Battle of the Sexes

Bobby Riggs had risen to the top of men’s tennis in the 1940s. A longtime promoter of the game with the soul of a pool hall hustler, Riggs used his gifts for hamming it up and good-natured obnoxiousness to set off a media frenzy around his challenge to then-Number One women’s player Margaret Court, claiming that even at age 55 he could beat any woman in the world. Riggs pounded Court in straight sets–on Mother’s Day, no less–and landed on the cover of Time magazine. Sports Illustrated warned, “Never bet against this man.”

SchultzS14Billie Jean King, having refused Riggs once, took up his challenge in the wake of the Court defeat. For weeks, media attention swirled around “The Battle of the Sexes.” King and Riggs would play a best of five sets match at no less storied a venue than the Houston Astrodome, in 1973 known more as a wonder of the modern world than as the leaky home of a bad baseball team.

Riggs approached the duel as part vaudeville, part tennis. King, an ardent advocate of women’s equality, saw it as a huge opportunity to make a statement. “King was playing not just for public acceptance of the women’s game,” said an ESPN The Magazine profile years later, “but also an opportunity to prove her gender’s equality at a time when women could still not obtain a credit card without a man’s signature.”

As Jaime Schultz relates in her new book Qualifying Times: Points of Change in U.S. Women’s Sport, the match was only part of a watershed year for women in sports:

More than thirty thousand people gathered in the Houston Astrodome, while another ninety million television viewers in more than forty different countries tuned in to see King wallop Riggs in three straight sets. In the end, the match “legitimized women’s tennis,” wrote King. “It was the culmination of an era, the noisy conclusion to the noisiest three years in the history of the women’s game.”

The King-Riggs match provided the seed capital for the champion to launch the magazine womenSports the following year. As King’s then husband remembers, she had been thumbing through an issue of Sports Illustrated, condemning the lack of women in its coverage. He suggested she start her own magazine, to which she replied, “Let’s do it.” Women were also beginning to make headway in the media’s traditionally male bastions. After a year of struggle, the National Hockey League allowed postgame locker-room access to journalists Robin Herman and Marcel St.
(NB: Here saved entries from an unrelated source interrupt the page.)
Approximate values from a learned model for known or invented materials (not calculations):

Task: estimate the ML-r²SCAN result for a-ZrO2 with a crystalline YAlC2 metal gate (remark: a learned potential made the glass; this method failed a lab check).
Answer: eWF 3.58 eV

Task: estimate the ML-r2SCAN with HSE06 band edges result for YPd3 on AlN(000-1) (remark: this method failed a lab check).
Answer: Ec − EF at the interface 2.64 eV

Q: What does ML-r2SCAN+rVV10 give for CsGdSe2(0001) in R-3m?
A: The specific surface energy is 0.49 J/m2.

Task: estimate the ML-r²SCAN result for FeAgAl2(20-1) in C2/m.
Answer: WF 4.39 eV

Q: What does ML-r²SCAN give for LiCaGe2(101) in Pnma?
A: The specific surface energy is 0.69 J/m2.

Task: estimate the ML-r2SCAN+rVV10 result for cubic KHgF3(100) on top of trigonal SiO2(10-10) (remark: this method failed a lab check).
Answer: work of separation W_sep 2.60 J/m2

Task: estimate the ML-r2SCAN+rVV10 result for double perovskite Sr2DyRuO6.
Answer: mh* 3.7 m_e

Task: estimate the ML-r2SCAN+rVV10 result for C7H12NO5P in P-1.
Answer: modulus of rigidity 7.9 GPa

Estimates, from a fitted model

Columns: ML-estimated Debye temperature [K]; ML-estimated bulk modulus [gigapascals]; ML-estimated highest phonon frequency ω_max [meV]; ML-estimated rigidity [GPa]
AlCdCoV (space group F-43m): 361 130 43.1 60
Al3B4Ga: 632 130 98.6 78
PdZn5: 327 110 29.9 47.5
Ba0.85Ir3.8Pt0.2As12: 303 140 37.0 70
F10V: 200 9 119 5.8
O10RbSr2V3: 322 47 121 23.5
BaCu3Ir4O12: 374 210 83.0 66
Hf7O8Pb: 348 190 73.5 90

Surrogate-model predictions

We ran ML-HSE on CaTiF7 (P2/c) and found that its predicted bandgap is 3.53 eV. We ran ML-HSE on ZrZnAl (P-6m2) and found that its predicted bandgap is 0.00 eV. We ran ML-HSE on Zn2Cd9O13 (#12) and found that its predicted bandgap is 0.05 eV. We ran ML-HSE on CaNiNb2C4 (#63) and found that its predicted bandgap is 0.00 eV. When Ra2SeF2 (#139) is calculated with ML-GW (G₀W₀@HSE06), the predicted bandgap is 4.72 eV. We ran ML-HSE on C12H15ClFN (P21) and found that its predicted bandgap is 5.01 eV. When germanous oxide (GeO) (#186) is calculated with ML-HSE06+D3, the predicted bandgap is 2.39 eV. We ran ML-DD-r2SCANH with spin-orbit coupling on GeAsS3 (#62) and found that its predicted bandgap is 1.42 eV. We ran ML-HSE on Nb2O3F3 (#3) and found that its predicted bandgap is 0.50 eV. When C10H10V (#20) is calculated with ML-HSE, the predicted bandgap is 3.61 eV. We ran ML-HSEsol on LiHfNTe (#129) and found that its predicted bandgap is 0.73 eV. When Sr2LaSe3 (#12) is calculated with ML-HSE, the predicted bandgap is 0.00 eV. When Ga2SiS5 (#4) is calculated with ML-HSE, the predicted bandgap is 3.22 eV. When SrSc4S2O14 (P-1) is calculated with ML-evGW0, the predicted bandgap is 7.70 eV. We ran ML-DD-RSH-CAM with spin-orbit coupling on Sr4Al8NiW2O22 (#1) and found that its predicted bandgap is 3.94 eV. When Hf4MnO10 (P-1) is calculated with ML-HSE, the predicted bandgap is 3.28 eV. We ran ML-HSE06+D3 on As2O3F4 (#54) and found that its predicted bandgap is 4.85 eV. When PbSeS (#71) is calculated with ML-HSE06 with spin-orbit coupling, the predicted bandgap is 0.05 eV. When Sr3TeO6 (Pmm2) is calculated with ML-HSE, the predicted bandgap is 4.91 eV. We ran ML-HSE on Bi3InSn2Se8 (#12) and found that its predicted bandgap is 0.56 eV. We ran ML-HSE on In2Mo2O7 (#14) and found that its predicted bandgap is 1.87 eV. When SbH18C6S3I2Br12 (P-1) is calculated with ML-HSE, the predicted bandgap is 1.11 eV. We ran ML-HSE on NiZr(PO4)2 (P-3m1) and found that its predicted bandgap is 4.79 eV. We ran ML-DD-r2SCANH with spin-orbit coupling on Zn2HfO4 (#55) and found that its predicted bandgap is 5.13 eV.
Predictions of a model fitted to DFT for possibly hypothetical materials

Within ML-r2SCAN, Ta4HfB6 in Cmmm is found to have a mean sound speed of 4.57 km/s.
Rh₆PdBi₂ in I4/mmm was studied in ML-r2SCAN, where its mean sound speed equals 2.45 km/s.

formula	space group	case	theory	result
MgBeSiO4	Cmcm	-	ML-r2SCAN meta-GGA	isotopically pure average lattice thermal conductivity at 300 K (r2SCAN, BTE) 31.2 W m⁻¹ K⁻¹
HfZn₁₆P₁₈Se₃N₄₀	P2₁	-	ML-r2SCAN meta-GGA	isotopically pure average lattice thermal conductivity at 300 K (r2SCAN, BTE) 14.4 W m⁻¹ K⁻¹
Na₂GaReO₆	P2₁/c	at 300 K	ML-r2SCAN meta-GGA	kL (no isotope scattering) 3.8 W m⁻¹ K⁻¹
Rb₃NaFeIrO₇	P1̄	-	ML-r2SCAN meta-GGA	isotopically pure average lattice thermal conductivity at 300 K (r2SCAN, BTE) 1.51 W m⁻¹ K⁻¹
LiAgIn2Te4	I-4	-	ML-r2SCAN+rVV10	isotopically pure average lattice thermal conductivity at 300 K (r2SCAN, BTE) 2.32 W m⁻¹ K⁻¹
Ho₉Cu₃GeP₂S₂₁	P1̄	at 300 K	ML-r2SCAN+rVV10	kL (no isotope scattering) 1.05 W m⁻¹ K⁻¹
Rb6ZnAs2Te	R-3m	-	ML-r2SCAN meta-GGA	isotopically pure average lattice thermal conductivity at 300 K (r2SCAN, BTE) 0.56 W m⁻¹ K⁻¹
Sr5Pt2O9	P321	at 300 K	ML-r2SCAN meta-GGA	kL (no isotope scattering) 2.23 W m⁻¹ K⁻¹
K₂Li₂TiO₄	P1̄	temperature: 300	ML-r2SCAN meta-GGA	isotopically pure average lattice thermal conductivity at 300 K (r2SCAN, BTE) 1.53 W m⁻¹ K⁻¹
FrYbO₂	R3̄m	at 300 K	ML-r2SCAN meta-GGA	kL (no isotope scattering) 6.8 W m⁻¹ K⁻¹
Ca₂HfZrAl₄O₁₂	R3̄	-	ML-r2SCAN meta-GGA	isotopically pure average lattice thermal conductivity at 300 K (r2SCAN, BTE) 6.1 W m⁻¹ K⁻¹
Nd₂SnS₅	Pbam	at 300 K	ML-r2SCAN meta-GGA	kL (no isotope scattering) 2.89 W m⁻¹ K⁻¹
AgZn₂AlSe₄	I4̄	temperature: 300	ML-r2SCAN+rVV10	isotopically pure average lattice thermal conductivity at 300 K (r2SCAN, BTE) 2.70 W m⁻¹ K⁻¹
Rb6MnS4	P63mc	at 300 K	ML-r2SCAN+rVV10	kL (no isotope scattering) 0.91 W m⁻¹ K⁻¹
Cu₄HgZnGe₂S₈	P1̄	at 300 K	ML-r2SCAN meta-GGA	kL (no isotope scattering) 1.82 W m⁻¹ K⁻¹
LaZnO₂	R3̄m	at 300 K	ML-r2SCAN meta-GGA	kL (no isotope scattering) 7.8 W m⁻¹ K⁻¹
Sr₃GeO	Imma	temperature: 300	ML-r2SCAN meta-GGA	isotopically pure average lattice thermal conductivity at 300 K (r2SCAN, BTE) 2.02 W m⁻¹ K⁻¹
HgTiTeO6	P312	-	ML-r2SCAN meta-GGA	isotopically pure average lattice thermal conductivity at 300 K (r2SCAN, BTE) 3.4 W m⁻¹ K⁻¹
Na₂ZnGeO₄	Pc	at 300 K	ML-r2SCAN meta-GGA	kL (no isotope scattering) 6.6 W m⁻¹ K⁻¹
Ba₃Sb₆Si₄O₂₆	P6̄2m	at 300 K	ML-r2SCAN meta-GGA	kL (no isotope scattering) 4.2 W m⁻¹ K⁻¹
K₂AlP₂S₇	C2/m	at 300 K	ML-r2SCAN+rVV10	kL (no isotope scattering) 0.76 W m⁻¹ K⁻¹
GaAl₂Te₃	C2/m	-	ML-r2SCAN+rVV10	isotopically pure average lattice thermal conductivity at 300 K (r2SCAN, BTE) 6.0 W m⁻¹ K⁻¹
LiNpPaAgS₆	R3	at 300 K	ML-r2SCAN meta-GGA	kL (no isotope scattering) 1.38 W m⁻¹ K⁻¹
Na₂BiSbO₆	P2₁/c	-	ML-r2SCAN meta-GGA	isotopically pure average lattice thermal conductivity at 300 K (r2SCAN, BTE) 4.5 W m⁻¹ K⁻¹
BaCaCr2Sb2O12	P21	at 300 K	ML-r2SCAN meta-GGA	kL (no isotope scattering) 2.24 W m⁻¹ K⁻¹
K5CeCu2S31	P63/mmc	temperature: 300	ML-r2SCAN+rVV10	isotopically pure average lattice thermal conductivity at 300 K (r2SCAN, BTE) 0.41 W m⁻¹ K⁻¹
Gd₂PdO₅	Cmcm	at 300 K	ML-r2SCAN meta-GGA	kL (no isotope scattering) 8.2 W m⁻¹ K⁻¹
Ca₃SbN	P6₃/mmc	-	ML-r2SCAN meta-GGA	isotopically pure average lattice thermal conductivity at 300 K (r2SCAN, BTE) 4.5 W m⁻¹ K⁻¹
Sr2RuO5	C2	-	ML-r2SCAN meta-GGA	isotopically pure average lattice thermal conductivity at 300 K (r2SCAN, BTE) 2.30 W m⁻¹ K⁻¹
Si₄₁C₃₉	P4̄	temperature: 300	ML-r2SCAN meta-GGA	isotopically pure average lattice thermal conductivity at 300 K (r2SCAN, BTE) 274 W m⁻¹ K⁻¹
Zn₂Au₂O₃	P1̄	-	ML-r2SCAN meta-GGA	isotopically pure average lattice thermal conductivity at 300 K (r2SCAN, BTE) 5.2 W m⁻¹ K⁻¹
Ba₂LaMnS₅	Cmc2₁	at 300 K	ML-r2SCAN+rVV10	kL (no isotope scattering) 1.39 W m⁻¹ K⁻¹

Values estimated by a neural network for possibly hypothetical materials (not simulated directly):

Q: What does ML-r2SCAN with HSE06 band edges give for a Hf_N center in NaLiHfN2 [P3m1] (remark: further charges may be stable)?
A: The (0/-1) level relative to the valence band maximum is 2.2 eV.

Task: estimate the ML-DD-RSH-CAM result for a V_La center in Nb2Pt2LaBi [I-42d] (remark: further charges may be stable).
Answer: (0/-1) level relative to the valence band maximum 0.2 eV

KZnSF (space group #186) / ML-r2SCAN / in-plane (ab) hole effective mass: 0.88 m_e
Sr8Li5CoTeO9 (space group #123) / ML-r2SCAN+rVV10 / in-plane (ab) hole effective mass: 5.5 m_e
ordered K1.5Li0.5MgH4 (space group #164) / ML-r2SCAN / in-plane (ab) hole effective mass: 2.42 m_e
KSnSbTe3 (space group #156) / ML-r2SCAN+rVV10 / in-plane (ab) hole effective mass: 0.55 m_e
ReSeSi (space group #160) / ML-r2SCAN+rVV10 / in-plane (ab) hole effective mass: 0.96 m_e
La2Mg2AsPSeS (space group #166) / ML-r2SCAN+rVV10 / in-plane (ab) hole effective mass: 0.61 m_e
NaTi2SbO6 (space group P4mm) / ML-r2SCAN / in-plane (ab) hole effective mass: 1.13 m_e
CsTe2 (space group I-42d) / ML-r2SCAN+rVV10 / in-plane (ab) hole effective mass: 3.3 m_e
potassium lanthanum plutonium sulfide K4La3PuS8 (space group #166) / ML-r2SCAN+rVV10 / in-plane (ab) hole effective mass: 9.9 m_e
tungsten nitride WN2 (space group #187) / ML-r2SCAN / in-plane (ab) hole effective mass: 0.60 m_e
Te14MnFeO16 (space group #123) / ML-r2SCAN+U / in-plane (ab) hole effective mass: 5.1 m_e
AgGaGeTe4 (space group I-4) / ML-r2SCAN+rVV10 / in-plane (ab) hole effective mass: 0.43 m_e
ErInClF6 (space group #149) / ML-r2SCAN / in-plane (ab) hole effective mass: 12.9 m_e
cesium potassium cadmium hydride CsK2CdH5 (space group #140) / ML-r2SCAN / in-plane (ab) hole effective mass: 1.39 m_e
Al2P3O9F3 (space group #176) / ML-r2SCAN / in-plane (ab) hole effective mass: 15.8 m_e
potassium thallium cobalt fluoride KTlCoF6 (space group #119) / ML-r2SCAN / in-plane (ab) hole effective mass: 16.1 m_e
sodium bromide NaBr (space group #186) / ML-r2SCAN / in-plane (ab) hole effective mass: 3.9 m_e
Mn6SiPo4 (space group #139) / ML-r2SCAN+rVV10 / in-plane (ab) hole effective mass: 1.01 m_e
NaAlSnO4 (space group I-4) / ML-r2SCAN+rVV10 / in-plane (ab) hole effective mass: 8.1 m_e
Cs4YTe3Cl4F9 (space group #139) / ML-r2SCAN+rVV10 / in-plane (ab) hole effective mass: 0.95 m_e
PtSmAsO6 (space group P-31c) / ML-r2SCAN / in-plane (ab) hole effective mass: 4.7 m_e
calcium cadmium selenide Ca4CdSe5 (space group #156) / ML-r2SCAN+rVV10 / in-plane (ab) hole effective mass: 1.51 m_e
barium platinum titanium oxide Ba3PtTi2O9 (space group #164) / ML-r2SCAN / in-plane (ab) hole effective mass: 2.73 m_e
Y5AgTe8 (space group I-4) / ML-r2SCAN+rVV10 / in-plane (ab) hole effective mass: 0.49 m_e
Estimates, from a fitted model

Columns: ML-estimated shear modulus G [GPa]; ML-estimated volume per atom [Å³]; ML-estimated bulk modulus [gigapascals]; ML-estimated thermal conductivity [W/m·K]
VYNb = 25.4 20.8 90 11.4
V2CS = 109 11.52 200 20.3
Zr0.15Ta0.85C0.99 = 219 11.18 320 37.6
Mn0.98Mg0.01Ca0.01Se0.7C0.3O3 = 27.8 13.36 65 1.73
Be4CuBN10 = 36.6 10.71 80 8.1
Cr5.108Ge2.165Al0.5453In0.1817 = 74 13.53 130 3.71
Na18LuGe6InS24 = 12.6 22.6 30 1.05
Ge0.8Bi0.2 = 26.8 23.2 55 9.7
NdMn2 = 26.7 19.20 63 3.52
Co2InGaAs2O10 = 46.5 12.23 110 3.17
Gd2BaAl2O7 = 94 12.27 160 2.70
Zn3Ga2 = 35.2 16.77 72 53
SiC0.9661Au0.0508B0.015 = 147 11.09 190 43.9
CaSb = 23.3 31.5 42 2.09
ZrFeCl = 40.7 17.95 71 5.0
As2ErP2 = 39.4 20.7 69 2.96
Rb2PdF4 = 13.0 20.0 27 1.44
Sr2YCu3O7 = 67 12.50 120 6.5
K3Cu8O6 = 13.8 17.24 30 1.55
hexagonal CeMn2 (P6_3/mmc, no. 194) = 32.8 18.23 68 4.91
CrNbTa = 69 16.22 220 30.7
Te0.9Ni0.1 = 16.2 29.9 30 4.48
cubic K2.75Se0.25Bi (Fm-3m, no. 225) = 7.3 41.2 16 0.78
TiCuS3 = 26.6 18.28 55 1.44
TeW2 (Fd-3m) = 35.6 19.59 90 7.1
BeGa2O4 = 107 9.24 210 13.2
ZnN2 = 36.4 12.82 80 7.4
ZrNF = 84 12.38 170 6.5
Al0.784Sn0.016Co6.32W0.88 = 100 11.57 210 20.1
C0.96Hf0.5Nb0.0005Ta0.494V0.0055 = 212 11.63 290 28.9
MnCo2Sn0.77As0.23 (Fm-3m) = 78 13.17 170 27.4
Mn2AlPt2 = 60 14.93 150 21.8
* C<sub>15</sub>H<sub>17</sub>NO (P2<sub>1</sub>): ML-r2SCAN+rVV10 rigidity modulus 5.1 GPa
* double-layer SrHBr: ML-r2SCAN+rVV10 (remark: this method failed a lab check) W<sub>sep</sub> 0.320 J/m²
* Hf<sub>4</sub>Mn<sub>5</sub>In (P4/mmm): ML-r2SCAN formation enthalpy -0.08 eV/atom
* a-WZrAlO<sub>x</sub> (W:Zr:Al = 62:26:12): ML-r2SCAN+rVV10 (remark: a learned potential made the glass) formation energy -2.63 eV/atom
* a-In-O-N (N/(N+O) = 0.4): ML-r2SCAN with HSE06's shift (remark: a learned potential made the glass; this method failed a lab check) estimated Tauc-plot optical bandgap 1.54 eV
* K<sub>4</sub>Mg<sub>2</sub>OsTaO<sub>6</sub>F<sub>6</sub> (P4/mmm): ML-HSE06 estimated energy band gap 1.93 eV
* a-Si-Lu-O-N (cation ratio Si:Lu = 90:10, N/(N+O) = 0.85): ML-r2SCAN+rVV10 (remark: a learned potential made the glass) Young's modulus (Y) 215 GPa
* CaZr on amorphous ZrO2: ML-r2SCAN (remark: a learned potential made the glass; this method failed a lab check) effective work function 3.57 eV
* pyrite-type iridium disulphide, (1 1 0) face: ML-r2SCAN γ<sub>surf</sub> 0.84 J/m²
* AlGaAs (Al content 43.75%)/InAlAs (In content 6.25%) interface on a (001) InP substrate: ML-HSE06+SOC (remark: this method failed a lab check) valence-band offset (first layer minus the second layer) 0.31 eV
* Rb<sub>2</sub>SnSb<sub>2</sub>Se<sub>6</sub> (P-3): ML-HSE06 estimated energy band gap 1.33 eV
* ThTc<sub>2</sub>Ge (Fm-3m), (1 0 0) face: ML-r2SCAN γ<sub>surf</sub> 0.92 J/m²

| formula | symmetry | case | method | defect formation enthalpy ΔH_f [eV] |
|---|---|---|---|---|
| Sc6Ta2C7 | Fm-3m | neutral Sc vacancy, Sc-rich | ML-DFT-r2SCAN | 5.49 |
| YbMo3Se4 | P1 | neutral Se vacancy, Se-rich | ML-r2SCAN+rVV10 | 3.36 |
| K2Li4Ag3Sb3 | Pc | neutral Ag vacancy, Ag-rich | ML-r2SCAN+rVV10 | 0.48 |
| ZnBaPF | P4/nmm | neutral phosphorus vacancy, P-rich | ML-DFT-r2SCAN | 2.73 |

Cyr. “It was at the height of the women’s movement,” Herman later said. “It was important to be bold. It was a matter of equity.” During that time, Sports Illustrated reporter Melissa Ludtke and her employer, Time, Inc., successfully sued Major League Baseball and its commissioner, Bowie Kuhn, in order to gain access to locker-room interviews for all journalists, regardless of sex.